Using the botocore paginators documentation, explain in one to three sentences why the Amazon S3 list_objects operation can require more than one request to get the full set of results.

Supplied text:
▬▬▬▬▬▬
File: paginators.rst

package info (click to toggle)
python-botocore 1.12.103%2Brepack-1
links: PTS, VCS
area: main
in suites: buster
size: 41,552 kB
sloc: python: 43,119; xml: 15,052; makefile: 131
file content (116 lines) | stat: -rw-r--r-- 4,503 bytes
parent folder | download | duplicates (2)
Botocore Paginators
===================

Some AWS operations return results that are incomplete and require subsequent
requests in order to attain the entire result set. The process of sending
subsequent requests to continue where a previous request left off is called
*pagination*. For example, the ``list_objects`` operation of Amazon S3
returns up to 1000 objects at a time, and you must send subsequent requests
with the appropriate ``Marker`` in order to retrieve the next *page* of
results.

*Paginators* are a feature of botocore that act as an abstraction over the
process of iterating over an entire result set of a truncated API operation.


Creating Paginators
-------------------

Paginators are created via the ``get_paginator()`` method of a botocore
client. The ``get_paginator()`` method accepts an operation name and returns
a reusable ``Paginator`` object. You then call the ``paginate`` method of the
Paginator, passing in any relevant operation parameters to apply to the
underlying API operation. The ``paginate`` method then returns an iterable
``PageIterator``::

    import botocore.session

    # Create a session and a client
    session = botocore.session.get_session()
    client = session.create_client('s3', region_name='us-west-2')

    # Create a reusable Paginator
    paginator = client.get_paginator('list_objects')

    # Create a PageIterator from the Paginator
    page_iterator = paginator.paginate(Bucket='my-bucket')
▬▬▬▬▬▬
Dataset extract:
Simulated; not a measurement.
{"formula": "CsKPdS2", "space_group": "Imm2", "property": "refractive index and optical absorption", "method": {"name": "r²SCAN+rVV10 by independent particles, moved to HSE06's gap, without excitons, local fields, phonons or spin–orbit coupling", "program": "dft", "known_error": "In our tests on 54 crystals with direct gaps over 1.2 eV, it missed the refractive index measured below the gap by 3% on average, while Abbe numbers were about a quarter too high, and absorption near the edge was often only half the measured."}, "notes": ["The onsets share the error of HSE06's gap. In our tests on nine compounds of Pd, Pt or Ir without moments, none an oxide, fluoride or chloride, HSE06 missed the measured gap by 0.3 eV on average, either way.", "Coordinates of k are in the reciprocal axes of the conventional cell.", "The remaining notes are on the crystal's structure and ground state.", "The gap in r²SCAN+rVV10 is typically 20 to 30% too narrow, by our tests."], "caution": "Some of these results are doubtful; see the notes after them.", "values": {"refractive_index_at_long_wavelengths": 2.29, "electronic_permittivity": 5.25, "refractive_index_at_589_nm": 2.47, "refractive_index_at_589_nm_by_polarisation": {"along a": 2.87, "along b": 2.42, "along c": 2.06}, "birefringence_at_long_wavelengths": 0.585, "birefringence_at_589_nm": 0.804, "abbe_number": null, "onset_of_direct_absorption_at_1_per_μm_eV": 2.88, "onset_above_band_gap_eV": 0.72, "onset_of_direct_absorption_at_10_per_μm_eV": 3.32, "direct_absorption_at_589_nm_per_μm": 0, "efficiency_of_an_ideal_solar_cell_0.5_μm_thick_by_direct_absorption_percent": 4.7}, "structure": {"cell": {"a": 3.657, "b": 7.365, "c": 9.853}, "sites": [["Cs", "2a", 0, 0, 0], ["K", "2a", 0, 0, 0.3815], ["Pd", "2b", 0, 0.5, 0.1869], ["S", "4d", 0, 0.2083, 0.6872]], "relaxed_in": "r²SCAN+rVV10", "starting_structure": "a calculated one from the Open Quantum Materials Database"}, "ground_state": {"method": "r²SCAN+rVV10", "program": "dft", "energy_above_hull_meV_per_atom": 31, "magnetic_order": "none"}, "notes_on_the_results": {"notes": ["Every transition is moved up by 0.99 eV, which makes the least direct gap 2.78 eV, as in HSE06. The band gap in HSE06 is 2.16 eV, and without phonons nothing is absorbed between the two.", "The transition across r²SCAN+rVV10's least direct gap, at the zone-boundary point k = (0.5, 0.5, 0.5), is forbidden or nearly so: its Kane energy 2|p|²/m is under 0.01 eV. The first transition at that point whose mean Kane energy is 1 eV or more lies 1.93 eV higher.", "The polarisations' onsets lie close together: their spread, from where one reaches 1 per μm to where all do, is 0.04 eV.", "Up to 10 eV, the mean ε₂, smoothed by 0.1 eV, has peaks of 8.6 at 3.8 eV, 4.4 at 4.7 eV, 5.4 at 5.5 eV and 3.9 at 8.8 eV.", "The mean index rises by 0.1889 from 656 to 486 nm, for an Abbe number of 7.8, which doesn't count, since with phonons the crystal would absorb some of that light across its indirect gap.", "Sunlight (AM1.5G) offers 11.4 mA/cm² above the band gap of 2.16 eV, of which a film 500 nm thick on a mirror, with no reflection at its front, absorbs 2.8 by direct transitions. With only the radiative loss of a perfect absorber with that gap, a film's efficiency would be 4.7%. With so indirect a gap a real film also absorbs with a phonon's help, as silicon does, and could be far more efficient."]}, "run_times": {"this_property": ["HSE06 single point with band energies (5 atoms, 135 k-points, bands at 8 k-points): 20 s on 16 vCPUs (Intel Xeon).", "r²SCAN+rVV10 single point with independent-particle optics (5 atoms, 135 k-points, 54 bands, k·p interpolation between the k-points): 37 s on 4 vCPUs (Intel Xeon).", "r²SCAN+rVV10 single point with independent-particle optics (5 atoms, 135 k-points, 1 k-point for the optics, 15 empty bands): 22 s on 4 vCPUs (Intel Xeon).", "Together these used 9.3 vCPU-minutes."]}}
▬▬▬▬▬▬
Solution to the problem: The list_objects operation returns up to 1000 objects at a time, so a single request may return an incomplete result set. To retrieve the next page of results, you must send subsequent requests with the appropriate Marker.